At first glance this ordering might seem arbitrary, but it is actually grounded in both mathematical reasoning and empirical results from modern deep learning architectures such as ResNet and DenseNet.

This blog explains why this ordering works well and why alternative orderings are usually avoided.

1. The Typical CNN Block

A common CNN building block looks like this:

Input
  ↓
Convolution
  ↓
Batch Normalization
  ↓
ReLU Activation
  ↓
Output

In PyTorch this is usually implemented as:

nn.Sequential(
    nn.Conv2d(...),
    nn.BatchNorm2d(...),
    nn.ReLU(inplace=True)
)

To understand why this order is used, we need to examine what each component does.

2. What the Convolution Layer Produces

A convolution layer performs a linear transformation of the input.

Mathematically:

\[y = Wx + b\]

Where:

\(x\) = input feature map
\(W\) = convolution kernel
\(b\) = bias
\(y\) = linear output

This output contains both positive and negative values.

3. Role of Batch Normalization

Batch Normalization (BN) normalizes the activations using batch statistics:

\[\hat{y} = \frac{y - \mu}{\sigma}\]

Where:

\(\mu\) = batch mean
\(\sigma\) = batch standard deviation

Then BN applies learnable parameters:

\[z = \gamma \hat{y} + \beta\]

This step:

stabilizes the distribution of activations
improves gradient flow
allows larger learning rates
speeds up convergence

Importantly, BN expects inputs with both positive and negative values, which is exactly what the convolution produces.

4. Role of ReLU

ReLU (Rectified Linear Unit) introduces non-linearity:

\[ReLU(x) = \max(0, x)\]

This means:

negative values → 0
positive values → unchanged

ReLU enables neural networks to learn non-linear functions, which is essential for deep learning.

5. Why the Order Conv → BN → ReLU Works Well

5.1 BN Normalizes Linear Activations

Since convolution produces a linear output, BN can properly normalize its distribution.

This keeps activations centered around zero with controlled variance.

5.2 ReLU Receives Well-Conditioned Inputs

If the input to ReLU is zero-centered, roughly half the values will be positive.

This leads to:

better neuron utilization
healthier gradient flow
fewer dead neurons

5.3 Training Stability

This ordering:

Conv → BN → ReLU

helps prevent:

exploding gradients
unstable activation distributions
slow convergence

As a result, most modern architectures use this sequence.

6. What Happens if We Use Conv → ReLU → BN?

Consider the alternative:

Conv → ReLU → BatchNorm

This creates several problems.

Problem 1: ReLU Destroys Information

After ReLU:

all negative values = 0

The distribution becomes heavily skewed.

Problem 2: BN Sees Distorted Statistics

BatchNorm now receives inputs that are:

mostly positive
highly sparse
non-symmetric

This makes normalization less meaningful.
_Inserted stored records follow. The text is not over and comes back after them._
DFT results

When Ti3Bi2Sb in Cmcm is calculated with MACE-MPA-0 (machine-learned potential), the heat of formation is -0.25 eV atom⁻¹.
We ran SevenNet-l3i5 (machine-learned potential) on ZnCdSe4 in P21/c and found that its heat of formation is -0.34 eV atom⁻¹.
When Ba2SrHf3O9 in Cmmm is calculated with SevenNet-0 (machine-learned potential), the heat of formation is -3.41 eV atom⁻¹.
When Sc2NaInSe4 in P2/m is calculated with PET-MAD-S 1.6 (machine-learned potential), the heat of formation is -1.60 eV atom⁻¹.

Calculated properties

DFT-r2SCAN predicts that a (110) slab of tetragonal niobium-germanium [P42/n] has a γ_surf of 1.89 J/m^2.
DFT-r2SCAN predicts that a (011) slab of orthorhombic lithium cyanide [Pnma] has a VBM depth below vacuum of 7.55 eV.
DFT-HSE06 gives Sr3OTe2 [C2/c] a calculated energy band gap of 3.30 eV.
DFT-r2SCAN gives monoclinic barium trimolybdate [P21/c] a volume of 13.9 Å3/atom.
DFT-r2SCAN predicts that orthorhombic FeMn2Ge3 [P212121] has a net magnetization of 1.22 Bohr magnetons per atom.
DFT-r2SCAN predicts that a (631) slab of tetragonal MnNb8 [I4/mmm] has a work function of 3.80 eV.
DFT-HSE06 gives cubic GaTl2LiF6 [Fm-3m] a calculated energy band gap of 5.36 eV.
DFT-r2SCAN predicts that the (101) surface of Li2PtIn8 [P4/mmm] has a γ_surf of 0.56 J/m^2.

With DFT-PBEsol, we obtain for SnSi₂Ge₃ (Imm2, orthorhombic) a ΔEf of 0.0 eV atom⁻¹.
Calculations on Ag₂CdGeSe₂Te₂ (C2, monoclinic) with r2SCAN+SOC yield a ΔEf of -0.3 eV atom⁻¹.
Calculations on aluminum tantalum niobium sulfide (Al₂TaNbS₈) (Immm, orthorhombic) with DFT-r2SCAN yield a ΔEf of -1.0 eV atom⁻¹.
Calculations on indium gallium nitride (InGa₃N₄) (R3m, rhombohedral) with DFT-PBEsol yield a ΔEf of -0.4 eV atom⁻¹.
Calculations on scandium tantalum boride (ScTaB₄) (P6/mmm, hexagonal) with DFT-HSE06 (remark: doubtful: it includes the strain energy of another functional's geometry) yield a ΔEf of -1.0 eV atom⁻¹.
With DFT (LDA), we obtain for hafnium zirconium platinum selenide (HfZrPtSe₆) (Cm, monoclinic) (remark: doubtful: it includes the strain energy of another functional's geometry) a ΔEf of -1.0 eV atom⁻¹.
With DFT-r2SCAN, we obtain for K2NaSbS2Se2 (Fmm2) a ΔEf of -1.0 eV atom⁻¹.
Calculations on HfNb3C4 (Pm-3m) with SevenNet-0 (machine-learned potential) yield a ΔEf of -0.7 eV atom⁻¹.
With rSCAN, we obtain for PtCu₂Al₄ intermetallic (Cmmm, orthorhombic) (remark: doubtful: it includes the strain energy of another functional's geometry) a ΔEf of -0.5 eV atom⁻¹.
Calculations on tantalum titanium carbide (Ta₂TiC₃) (Immm, orthorhombic) with MACE-MPA-0 (machine-learned potential) yield a ΔEf of -0.8 eV atom⁻¹.
With DFT (LDA), we obtain for TaNbAu₈ intermetallic (Cmmm, orthorhombic) a ΔEf of -0.1 eV atom⁻¹.
With DFT-r2SCAN, we obtain for iridium palladium germanide (IrPdGe) (P6̄2m, hexagonal) a ΔEf of -0.3 eV atom⁻¹.
With PET-OMat-S (machine-learned potential), we obtain for titanium cobalt germanide (TiCoGe) (P6₃/mmc, hexagonal) a ΔEf of -0.5 eV atom⁻¹.
With DFT-r2SCAN, we obtain for Y6C3SeS2 (C2/m) a ΔEf of -1.5 eV atom⁻¹.
Calculations on W₃Ru intermetallic (Immm, orthorhombic) with PET-OMat-S (machine-learned potential) yield a ΔEf of 0.1 eV atom⁻¹.
Calculations on titanium nickel silicide (TiNiSi) (P4/nmm, tetragonal) with DFT-r2SCAN yield a ΔEf of -0.8 eV atom⁻¹.
Calculations on SrGeP2 (I-42d) with SevenNet-0+D3(BJ) (machine-learned potential) (remark: doubtful: it relaxed to a cell whose proportions differ from the given one's by over 8%) yield a ΔEf of -0.6 eV atom⁻¹.
Calculations on cesium lead oxide (Cs₂Pb₂O₃) (I2₁3, cubic) with r2SCAN+rVV10 yield a ΔEf of -1.4 eV atom⁻¹.
Calculations on BiSbO₄ (Cmc2₁, orthorhombic) with DFT-r2SCAN yield a ΔEf of -1.5 eV atom⁻¹.
Calculations on WPt₃ intermetallic (P6₃/mmc, hexagonal) with MACE-MPA-0 (machine-learned potential) yield a ΔEf of -0.2 eV atom⁻¹.
With mBEEF, we obtain for hafnium titanium sulfide (HfTi₂S₃) (P6̄2c, hexagonal) a ΔEf of -1.5 eV atom⁻¹.
Calculations on tantalum vanadium indium carbide (TaV₃In₂C₂) (P3m1, trigonal) with DFT-r2SCAN yield a ΔEf of -0.5 eV atom⁻¹.
With r2SCAN+D3(BJ)-ATM, we obtain for MoSi₃C₄ (Cm, monoclinic) a ΔEf of 0.1 eV atom⁻¹.
With r2SCAN+rVV10, we obtain for Ca₆Ni₃PdRh₂ intermetallic (Immm, orthorhombic) a ΔEf of -0.1 eV atom⁻¹.
With rev-vdW-DF2, we obtain for palladium platinum germanide (PdPtGe₂) (Pmn2₁, orthorhombic) (remark: doubtful: it includes the strain energy of another functional's geometry) a ΔEf of -0.5 eV atom⁻¹.
With DFT-r2SCAN, we obtain for barium strontium calcium telluride (BaSr₂CaTe₄) (P2/m, monoclinic) a ΔEf of -2.0 eV atom⁻¹.
Calculations on Ga3AlPAs3 (Pmm2) with DFT-PBEsol yield a ΔEf of -0.4 eV atom⁻¹.
With DFT-HSE06, we obtain for MgLa₂Y intermetallic (P4mm, tetragonal) a ΔEf of -0.1 eV atom⁻¹.
Calculations on WMo2 (P4/mmm) with PET-OMat-S (machine-learned potential) yield a ΔEf of 0.0 eV atom⁻¹.
Calculations on potassium mercury selenide (K₂HgSe) (Fm3̄m, cubic) with WC yield a ΔEf of -0.7 eV atom⁻¹.
With BEEF-vdW, we obtain for SrCaMg4Zn2Sn2 (Amm2) a ΔEf of -0.3 eV atom⁻¹.
Calculations on Li3PTe4 (P-43m) with DFT-HSE06 yield a ΔEf of -0.6 eV atom⁻¹.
First-principles data

r2SCAN+D3(BJ) predicts that a (010)-oriented AgAu2Pt3 surface [No. 38] (8.3 Å slab) (remark: doubtful) has a density of states N(E) averaged over approximately E_F ± 0.2 eV of 0.619 states/eV per atom.
DFT (PBEsol) predicts that a (110)-oriented Ni2Fe surface [No. 47] (8.1 Å slab) has a density of states N(E) averaged over approximately E_F ± 0.2 eV of 1.035 states/eV per atom, a DOS spin polarization near E_F of -73.26 % and a max. atomic spin moment m_s of 2.825 μ_B.
DFT (r2SCAN) predicts that a (111)-oriented delta-titanium dihydride surface (17.9 Å slab) has a density of states N(E) averaged over approximately E_F ± 0.2 eV of 0.615 states/eV per atom.
DFT (PBE) predicts that the (11-20) surface plane of TaN (tantalum mononitride) [No. 187] (4.4 Å slab) has a density of states N(E) averaged over approximately E_F ± 0.2 eV of 1.053 states/eV per atom.
PBE+D3(BJ) predicts that a sheet of ScSbSeTe2 [No. 160] (number of layers: 3) has a density of states N(E) averaged over approximately E_F ± 0.2 eV of 0.222 states/eV per atom.
DFT (PBEsol) predicts that the (11-20) surface of Nb2CO [P-6m2] (9.0 Å film) has a density of states N(E) averaged over approximately E_F ± 0.2 eV of 0.648 states/eV per atom.
DFT (PBEsol) gives the (010) surface of TaNb3Ru4 [Cmmm] (11.9 Å film) a density of states N(E) averaged over approximately E_F ± 0.2 eV of 0.872 states/eV per atom.
DFT (PBE) predicts that a (100)-oriented Ni2Co2Fe surface [No. 12] (3.5 Å slab) has a density of states N(E) averaged over approximately E_F ± 0.2 eV of 1.338 states/eV per atom, a DOS spin polarization near E_F of -75.43 % and a max. atomic spin moment m_s of 2.813 μ_B.
DFT (PBEsol) gives In2CuAu [No. 164] a density of states N(E) averaged over approximately E_F ± 0.2 eV of 0.421 states/eV per atom and a mean magnitude of the group velocity on the Fermi surface of 10.23 10⁵ m/s.
DFT (PBE) predicts that the (110) surface of beta-LiPb [Pm-3m] (7.6 Å film) (remark: doubtful) has a density of states N(E) averaged over approximately E_F ± 0.2 eV of 0.363 states/eV per atom.
DFT (PBE) predicts that a (101)-oriented Mn2CsP2 surface [No. 139] (11.1 Å slab) has a density of states N(E) averaged over approximately E_F ± 0.2 eV of 0.564 states/eV per atom, a DOS spin polarization near E_F of -47.94 % and a max. atomic spin moment m_s of 2.933 μ_B.
DFT (PBEsol) predicts that a (11-20)-oriented L1₁-ordered CuPt surface (9.5 Å slab) has a density of states N(E) averaged over approximately E_F ± 0.2 eV of 0.587 states/eV per atom.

Simulation summary

1. low-density amorphous InGaZnO4 (4.75 g/cm³), Ga atom (bonded to 4 O; 3.34 Å from the defect) at interstitial H (charge +1; as a hydroxyl; nearest metals In at 2.5 Å, In at 2.5 Å, Zn at 2.6 Å, In at 2.7 Å and In at 2.7 Å): r2SCAN (remark: not checked against measurements; a learned potential made the glass; without the cell's charged background, about 0.2 eV higher per unit of positive charge; with the core hole its sign may differ) initial-state contribution to the Ga 1s binding energy shift from the average over Ga atoms in the defect-free film 0.25 eV, initial-state Ga 1s core-level shift (CLS) from the same atom's binding energy in the pristine structure 0.32 eV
DFT results

compound & space group & case & lab value & functional & remark & result \\
\hline
Ag1 Ni2 S4 V1 & P$\bar{4}$2m & uniaxially strained by +2.4% along [110] & - & r2SCAN & - & mean transverse strain -0.949 % \\
Cu1 Ni1 & Pmma & - & - & HSE12 & - & density of states within about 0.2 eV of the Fermi level 0.372 states/eV per atom; mean Fermi velocity 6.371 10⁵ m/s \\
chalcopyrite LiInS2 & I-42d & - & LiInS2 (Pna21): band gap 3.56 eV (298 K) & HSE06 & - & computed band gap 3.30 eV \\
Cu3PtGa4 & P4/mmm & - & - & optB88-vdW & doubtful & density of states within about 0.2 eV of the Fermi level 0.337 states/eV per atom \\
rock-salt calcium telluride & - & - & a = 6.34 Å (rock-salt, 298 K), density 4.33 g/cm³ (B1) & PBEsol & - & lattice constant a 6.300 Å; density 4.455 g/cm³; mean distance to the nearest neighbour 3.150 Å; shortest distance from Te to its first shell of neighbours 3.150 Å; longest distance from Te to its first shell of neighbours 3.150 Å \\
As2 Cd1 P2 Sn2 Zn1 & C2 & uniaxially strained by +1% along [001] & - & PBEsol & - & lowest optical phonon at the zone centre (negative if imaginary) 56.85 cm⁻¹ \\
H$_4$NF-III & - & - & - & HSE06 & - & computed band gap 8.59 eV \\
Ba1 Cu2 S2 & P$\bar{3}$m1 & - & - & PBEsol & without LO-TO splitting & highest zone-center phonon frequency 310 cm⁻¹ \\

Calculated properties

Crystal	Space group	Case	Theory	Surface energy γ̄ (mean of top and bottom surfaces) [J m⁻²]	Isotropic part of the mean tensile surface stress [N/m]
orthorhombic Y2RhB10(100)	Pbam	terminated by a half-occupied layer of B over 2 B and, on the other side, terminated by a half-occupied layer of B over Y	DFT (r2SCAN)	2.51	0.6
Zr5NO2 (space group C2/c), (110) facet, film 9.8 angstroms in thickness
functional: DFT (PBEsol)
surface energy: 1.82 J/m2

La3Ag3In (space group P-1), (001) facet, film 14.6 angstroms in thickness
functional: DFT (PBEsol)
surface energy: 0.86 J/m2

NbMnCoGa (space group F-43m), (110) facet, film 4.2 angstroms in thickness
functional: PBEsol+SOC
surface energy: 2.25 J/m2

WPtCu (space group P4/nmm), (100) facet, film 6.9 angstroms in thickness
functional: DFT (PBEsol)
surface energy: 2.81 J/m2

K2Pt (space group Fm-3m), (110) facet, film 10.6 angstroms in thickness
functional: PET-MAD-S 1.6 (machine-learned potential)
surface energy: 0.29 J/m2

MgTe (space group Pmmn), (010) facet, film 21.0 angstroms in thickness
functional: DFT-LDA
remark: doubtful: it includes the strain energy of another functional's geometry
surface energy: 0.31 J/m2

SrRh2Zn2 (space group I4/mmm), (100) facet, film 4.3 angstroms in thickness
functional: r2SCAN+D3(BJ)-ATM
surface energy: 1.29 J/m2

Mg3Y3RhPd2 (space group P-62m), (10-10) facet, film 19.0 angstroms in thickness
functional: optPBE-vdW
remark: doubtful: it includes the strain energy of another functional's geometry
surface energy: 1.18 J/m2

Computed values

[r²SCAN] amorphous indium gallium zinc oxide with an atomic ratio of In:Ga:Zn = 1:2:1, O atom (bonded to 1 In, 2 Ga and 1 Zn; 3.17 Å from the defect) at interstitial H (charge -1; as a hydroxyl; nearest metals Zn at 2.3 Å, Ga at 2.4 Å, Zn at 2.9 Å, In at 2.9 Å and Ga at 3.0 Å) (remark: not checked against measurements; a learned potential made the glass; metals trap two of the electrons, and in HSE06 such forms are almost never as stable as charge +1; includes a lasting rearrangement of the glass; without the cell's charged background, about 0.2 eV higher per unit of positive charge; with the core hole its sign may differ): initial-state O 1s binding-energy shift (relative to its element's mean in the defect-free film) = -0.20 eV, initial-state O 1s binding-energy shift (relative to the same atom without the defect) = -0.20 eV
[PBE0-D3(BJ)] gas-phase reaction Hf(NHEt)(NMe2)3 → Hf(NMe2)3 + NHEt (remark: not checked against measurements): bond dissociation enthalpy at 298 K = 397.9 kJ/mol, reaction entropy at 298 K and 1 bar = 174 J/(mol K)
[transition-state theory with Eckart tunneling on r2SCAN-D4//ωB97X-D3(BJ)] gas-phase ligand exchange between Al(CH3)2Cl and SiH2Cl2 to form AlH(CH3)Cl and SiHCl2CH3 (remark: not checked against measurements): log10 of the rate constant in cm³ molecule⁻¹ s⁻¹ (100 °C, high-pressure limit) = -25.5, log10 of the rate constant in cm³ molecule⁻¹ s⁻¹ (200 °C, high-pressure limit) = -23.4, log10 of the rate constant in cm³ molecule⁻¹ s⁻¹ (300 °C, high-pressure limit) = -22.1, log10 of the rate constant in cm³ molecule⁻¹ s⁻¹ (400 °C, high-pressure limit) = -21.1
[ωB97M-V//r2SCAN+rVV10] clean (10-10) facet of wurtzite-structure ZnO, ligand transfer O* + Htfac → O-H* + tfac* (tfac = trifluoroacetylacetonate), which hands tfac to a top Zn atom (originally bonded to 3 O), 1.34 nm² surface cell (remark: not checked against measurements): adsorption energy before reaction (negative if bound) = -1.43 eV, reaction energy (from the separated reactants to the product) = -2.19 eV, reaction energy (from the separated reactants to the product, in the surface's lowest form found) = -2.60 eV
[PBE0-D3(BJ)/SMD//B3LYP-D4 with no outer waters and a literature proton hydration energy] aqueous half-reaction [MnCl(H2O)5]²⁺ + e⁻ ⇌ [MnCl(H2O)5]⁺ (remark: the same calculation in ωB97M-V/SMD missed its lab check; the method's mean absolute error on like measurements is 0.38 V): standard reduction potential vs SHE = 1.89 V
[transition-state theory on rev-vdW-DF2//r2SCAN+rVV10] clean (110) facet of W, reaction HfCp(NMe2)3 → C11H22HfN3* + H* (by C-H scission; HfCp(NMe2)3 = (cyclopentadienyl)tris(dimethylamido)hafnium) at a full inhibitor layer of HCOOH (bound by HCOOH → CHO2* + ½ H2; 7.4 per nm²), in-plane cell area 1.48 nm², pressure of the gas 10 Pa (remark: not checked against measurements; the inhibitors move aside, over an unknown barrier; with estimated vibrations): Arrhenius activation energy of the reaction from the adsorbed state (250 °C) = 1.26 eV, log10 of the rate constant of the reaction from the adsorbed state in s⁻¹ (250 °C) = 0.9, log10 of the reverse rate constant in s⁻¹ (250 °C) = 7.6, log10 of the reaction probability per collision (250 °C) = -15.6
[RPBE//r2SCAN+rVV10] unmodified (-111) face of monoclinic-phase ZrO2, reaction Zr* + TiF4(g) → [1 Ti in Zr's place]* + ZrF4(g) at a top Zr atom (originally bonded to 6 O), 1.33 nm² surface cell (remark: not checked against measurements): reaction energy of the conversion = 0.44 eV
[r²SCAN] hexagonal Zr4Al3 in #191, r2SCAN lattice parameters and atomic positions: mean Fermi velocity = 5.45 ×10⁵ m/s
Ta24W7Fe (Fmmm) | DFT (r2SCAN) | average volume per atom 17.3 Å^3/atom
triclinic Ge8O47STe8Zn8 (P1) | r2SCANh | average volume per atom 10.9 Å^3/atom
trigonal CCl2Ti2 (P-3m1) | vdW-DF3-opt2 | average volume per atom 15.3 Å^3/atom
monoclinic Ge2HfNi3 (C2/m), no spin | DFT (r2SCAN) | average volume per atom 13.7 Å^3/atom
rhombohedral Bi16InO48Sc15 (R3) | r2SCANh | average volume per atom 13.8 Å^3/atom
hexagonal GeMnPd (P-62m) | DFT (r2SCAN) | average volume per atom 15.4 Å^3/atom [expt.: volume = 15.17 Å³/atom (diffraction)]
Y2NiAl4Ge2 (I4/mmm) | DFT (r2SCAN) | average volume per atom 18.3 Å^3/atom
monoclinic Mn2O5P (C2/c) | r2SCAN+U | average volume per atom 11.6 Å^3/atom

First-principles data

PBEsol+U+SOC gives orthorhombic GdTiO3 a net magnetization of 1.40 μ_B/atom. In the lab, it shows a saturation moment per atom of 1.216 μB (single crystal, 5 K, vibrating-sample magnetometry at 9 T).
HSE06 gives the (100) surface of Zr2Te [C2/m] (22.8 Å film) (remark: doubtful: it includes the strain energy of another functional's geometry) a γ_surf of 0.86 J/m^2.
EAM (force field) predicts that tetragonal Co2NiAg(1 0 0) surface [I4/mmm] (t_film = 3.6 Å) has a γ_surf of 1.48 J/m^2.
r²SCAN predicts that a tin-for-indium substitution (Sn_{In}) in orthorhombic Ag2BiInS4 [Pmn21] (substitution level 1/4) has a substitution energy of 1.35 eV.
PET-OMat-S (machine-learned potential) predicts that trigonal Ba3Mg5ZnSb6 [P31m] has an isotropic aggregate VS of 2.214 km s⁻¹ and a θD from the mean sound velocity of 229.0 K.
r2SCAN+D3(BJ) gives the (11-20) surface of RbLaSe2 [R-3m] (13.2 Å film) a γ_surf of 0.71 J/m^2.
r2SCAN+D3(BJ) gives a phosphorus-for-selenium substitution (P_{Se}) (site 2 of 2) in orthorhombic SeO2 (selenium dioxide) [Pmc21] (substitution level 1/8) a net magnetic moment of the simulation cell (spin only) of 1 μB and a maximum local spin moment of 0.138 μB.
r²SCAN predicts that tetragonal LaMnRuP2(1 0 0) surface [I-4m2] (t_film = 4.0 Å) has an electronic DOS in a window of about ±0.2 eV centered on the Fermi energy of 0.379 states/eV per atom, a spin polarisation of the electronic states near the Fermi level of 43.75 % and a maximum local spin moment of 2.716 μB.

{"formula": "Hf3NbO8", "sg": "Cmmm", "xc": "MACE-MPA-0 (machine-learned potential)", "V/N [Å3/atom]": 10.8}
{"formula": "FeMnNi2", "sg": "Pmmm", "xc": "MACE-MPA-0 (machine-learned potential)", "V/N [Å3/atom]": 11.6}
[DFT-PBEsol] BiPO4 (Cmcm), (100) slab, 10.5 Å thick layer: γ_surf = 0.44 J/m2
[hybrid DFT (HSE06)] MgPt2Si2 (C2/m), (010) surface, 6.8 Å film (remark: doubtful: it includes the strain energy of another functional's geometry): γ_surf = 2.06 J/m2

When Ti4Rh7Si6 in Im-3m is calculated with linear response in r2SCAN, the electron-phonon mass enhancement parameter λ is 0.32. When MgInGaO4 in R3m is calculated with r2SCANh, the computed Eg is 3.65 eV. When Ni2Se in Cmcm is calculated with DFT-r2SCAN (remark: the magnetic order is undecided), the magnetic moment per atom is 0.33 Bohr magnetons per atom. We ran DFT-r2SCAN on Ca2SnGe2 in P4/mbm and found that its magnetic moment per atom is 0.00 Bohr magnetons per atom.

Problem 3: Empirical Performance

In practice, models using:

Conv → ReLU → BN

tend to train less reliably.

7. Special Case: Pre-activation ResNet

A variant of ResNet introduced a different ordering:

BN → ReLU → Conv

Full block:

x → BN → ReLU → Conv → BN → ReLU → Conv → +

This “pre-activation” design improves:

gradient flow
training stability in very deep networks

However, this is a special architecture design, not the general CNN block.

8. Summary

The most widely used CNN ordering is:

Conv → BatchNorm → ReLU

because:

Convolution produces linear activations.
BatchNorm normalizes them properly.
ReLU then applies non-linearity to well-conditioned inputs.

Alternative orderings generally reduce the effectiveness of BatchNorm.

Final Rule of Thumb

For most CNN architectures:

Conv → BatchNorm → ReLU

This ordering provides stable training, good gradient flow, and strong empirical performance.